Serious diggin is required to find out how deep this cess-pool actually is; but don't expect help because airing dirty laundry does not bode well for the constant issuance of these muni's or those promoting this debt upon future generations.
The murky and abstract world of “High Finance” not being my cup of tea, I have had to work very hard to try and understand this CDR stuff, as well as figure out what the bigger picture is here. (Hat tip to Joseph Cummins: good NYT article. Also, FYI: the Santa Fe New Mexican has a wealth of stuff not just on the front pages but in their writer’s blogs–check out some of the comments posted there, too!)
At this point, it seems to me that we have a decade or more long effort on the part of several big financial firms to conspire to rig bids and price fix. Part of this included the “necessary cost” donating relatively tiny sums (in comparison to their profits off the contracts) to the PAC’s and campaigns of the sucker politicians in the states and localities where they were doing business. While some idiots were stupid enough to allow themselves to be outright bribed, they were usually low-level local pols, lacking the sophistication and savvy of bigger profile politicians who mostly didn’t cross the legal–not necessarily ethical–line. The banks and financial firms acted like professional con artists who worked every angle to get what they wanted: over payment for their services, and friendly faces in all the high places needed to continue their scam.
I suspect we will find Richardson did not personally cross the necessary legal lines here for him to be facing any prosecution. He’s not as dumb or as sociopathic as the Blago-style politicians of the world. The irony is that he who seems to be the master of the legal “pay-to-play” may have actually been a victim, not only of CDR but of some closely associated unscrupulous folks who were REALLY responsible for pulling off this dea–and got paid nicely for it!
Carter Bundy’s post below nails it as usual on these issues. Once again, we’re such a bunch a chumps here in the Land of Enchantment for failing to demand transparency from our government and politicians.
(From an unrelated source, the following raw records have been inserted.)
Calculated properties

[DFT (PBE)] HgTe (space group P3221): direction-averaged hole mass m_h (harmonic mean) = 0.674 m_0 [lab value: HgTe (zincblende, F-43m): hole mass 0.4 m_e]
[DFT (PBEsol)] Ta3NbN4 (space group C2), +1.12% shear strain between [010] and [100]: direction-averaged hole mass m_h (harmonic mean) = 0.168 m_0, energy relative to the unstrained structure = 1.020 meV atom⁻¹, stress in shear = 2.737 GPa
[r2SCAN meta-GGA] tetragonal NaBiTi2O6 (space group P4mm), +1.5% biaxial strain in the (001) plane, other dimensions held (remark: doubtful): direction-averaged hole mass m_h (harmonic mean) = 0.562 m_0
[GLLB-SC] 3R-MoSSe (space group R3m): direction-averaged hole mass m_h (harmonic mean) = 0.751 m_0
[DFT (PBE)] monoclinic Tl2BiSbTe4 (space group C2/m) (remark: doubtful: the gap is so narrow that the bands may be inverted): direction-averaged hole mass m_h (harmonic mean) = 0.120 m_0
[revPBE+D3] monoclinic Al4GeO8 (space group C2/m) (remark: doubtful): direction-averaged hole mass m_h (harmonic mean) = 3.944 m_0
[r2SCAN meta-GGA] hexagonal CsMgCl3 (space group P63/mmc), +1% biaxial strain in the (0001) plane, other dimensions held: direction-averaged hole mass m_h (harmonic mean) = 2.455 m_0
[DFT (PBE)] monoclinic SnCSi2O8 (space group C2) (remark: doubtful): direction-averaged hole mass m_h (harmonic mean) = 3.567 m_0
[optB86b-vdW] orthorhombic ordered Ba0.5Sr0.5ZrO3 (space group Amm2): direction-averaged hole mass m_h (harmonic mean) = 1.296 m_0
[r2SCAN meta-GGA] ReO3-type AlF3, -3% biaxial strain in the (001) plane, other dimensions held (remark: doubtful): direction-averaged hole mass m_h (harmonic mean) = 2.422 m_0
[DFT (PBE)] orthorhombic ZrP2S6 (space group Fdd2), +2.4% biaxial strain in the (100) plane, other dimensions held: direction-averaged hole mass m_h (harmonic mean) = 1.519 m_0
[PBE+D3(BJ)] monoclinic ordered W0.25Mo0.75S0.5Se1.5 (space group Cm), -4.5% biaxial strain in the (100) plane: direction-averaged hole mass m_h (harmonic mean) = 0.773 m_0, energy relative to the unstrained structure = 63.27 meV atom⁻¹, half-trace of the in-plane stress tensor (compression negative) = -12.66 GPa
[DFT (PBE)] antifluorite Li2O (remark: doubtful): direction-averaged hole mass m_h (harmonic mean) = 1.370 m_0
[r2SCAN+D3(BJ)] tetragonal ordered Ge2.5Si0.5N4 (space group I-4) (remark: doubtful): direction-averaged hole mass m_h (harmonic mean) = 1.447 m_0
[PW91] ordered MoSe0.5S1.5, sheet, -0.8% uniaxial strain along a shortest lattice vector: direction-averaged hole mass m_h (harmonic mean) = 0.606 m_0
[DFT (PBE)] monoclinic ordered In0.5Ga0.5P0.25Sb0.25As0.5 (space group C2), at 4 GPa (remark: doubtful: the gap is so narrow that the bands may be inverted): direction-averaged hole mass m_h (harmonic mean) = 0.043 m_0
[DFT (PBE)] HfTi3O8 (space group Cmmm), +1.5% biaxial strain in the (010) plane, other dimensions held: direction-averaged hole mass m_h (harmonic mean) = 2.513 m_0, energy relative to the unstrained structure = 9.052 meV atom⁻¹, half-trace of the in-plane stress tensor (compression negative) = 8.340 GPa
[PBE+D3] monoclinic ordered Mg0.5Zn0.5SiN2 (space group P2_1), -0.8% uniaxial strain along [100] (remark: doubtful): direction-averaged hole mass m_h (harmonic mean) = 1.283 m_0
[LAK] ScGaSnO5 (space group P2/m): direction-averaged hole mass m_h (harmonic mean) = 5.438 m_0
[PBE+D3(BJ)] monoclinic CdPTe3 (space group C2/m), +3.6% biaxial strain in the (001) plane, other dimensions held (remark: doubtful): direction-averaged hole mass m_h (harmonic mean) = 0.473 m_0
[DFT-LDA] trigonal Tl4HfSnF12 (space group P-3m1) (remark: doubtful): direction-averaged hole mass m_h (harmonic mean) = 2.002 m_0
[r2SCAN meta-GGA] orthorhombic ZrSi2O6 (space group C222), +3.6% biaxial strain in the (001) plane (remark: doubtful): direction-averaged hole mass m_h (harmonic mean) = 2.370 m_0
[r2SCAN meta-GGA] monoclinic KLaSiS4 (space group P2_1/m), +1.2% biaxial strain in the (001) plane (remark: doubtful): direction-averaged hole mass m_h (harmonic mean) = 0.809 m_0
[DFT (PBEsol)] orthorhombic ordered Hf0.5Zr0.5GeO4 (space group Pmmm), +2% biaxial strain in the (001) plane: direction-averaged hole mass m_h (harmonic mean) = 2.022 m_0
[DFT (PBEsol)] anatase-type SnO2, -1.2% biaxial strain in the (001) plane (remark: doubtful): direction-averaged hole mass m_h (harmonic mean) = 4.720 m_0
[DFT (PBEsol)] NiHfO3 (space group R3c) (remark: doubtful): direction-averaged hole mass m_h (harmonic mean) = 5.666 m_0
[LAK] tetragonal ordered InP0.8As0.2 (space group I-4m2): direction-averaged hole mass m_h (harmonic mean) = 0.193 m_0
[PBE+D2] rock-salt LiCl, +2.4% biaxial strain in the (110) plane (remark: doubtful): direction-averaged hole mass m_h (harmonic mean) = 1.141 m_0
[DFT (PBE)] CsPbI3 (space group P4/mbm), +2% biaxial strain in the (001) plane, other dimensions held: direction-averaged hole mass m_h (harmonic mean) = 0.238 m_0, energy relative to the unstrained structure = 3.620 meV atom⁻¹, half-trace of the in-plane stress tensor (compression negative) = 0.555 GPa
[r2SCAN meta-GGA] monoclinic CSi3O8 (space group C2/m): direction-averaged hole mass m_h (harmonic mean) = 1.579 m_0
[r2SCAN meta-GGA] cubic perovskite CsCdF3 (space group Pm-3m), -1% biaxial strain in the (001) plane (remark: doubtful): direction-averaged hole mass m_h (harmonic mean) = 1.044 m_0
[DFT-LDA] rhombohedral BiInSe2Te (space group R3m) (remark: doubtful: the gap is so narrow that the bands may be inverted): direction-averaged hole mass m_h (harmonic mean) = 0.240 m_0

This story is far, far bigger than the New Mexico aspect of it.
This article (http://cafr1.com/FTM.html) may be of interest relating to past/present ethics (Governor, CDR & muni's).
Re: ethics reform
Anything short of transparent and honest accountability to meaningful standards of conduct and competence
is only a step in the right direction.
If surveyed, a majority of New Mexicans would opt to end the culture of corruption in New Mexico government.
Yet we find ourselves begging them for any small part of what we deserve.
If public servants had any intention of ever holding themselves honestly accountable for their public service
it would have been done a long time ago.
Corruption and incompetence will not be ended by those who benefit from tolerating and enabling them.
The terms of public inservitude are the prerogative of the public, not of the servant.
Should anyone care if Gary King or Bill Richardson push for ethics reform?
Gary King refuses to prosecute the State Land Commissioner in the biggest “pay to play” political scandal in this states history, but refuses to, likely because his cousin Jerry King works there and is likely knee deep in the scandal.
And the Governor, well, again who cares!!!
Logic is a lost language…
Perhaps Gary and Bill Richardson may as well hire Henry Kissinger to be the lobbyist for their ethics package!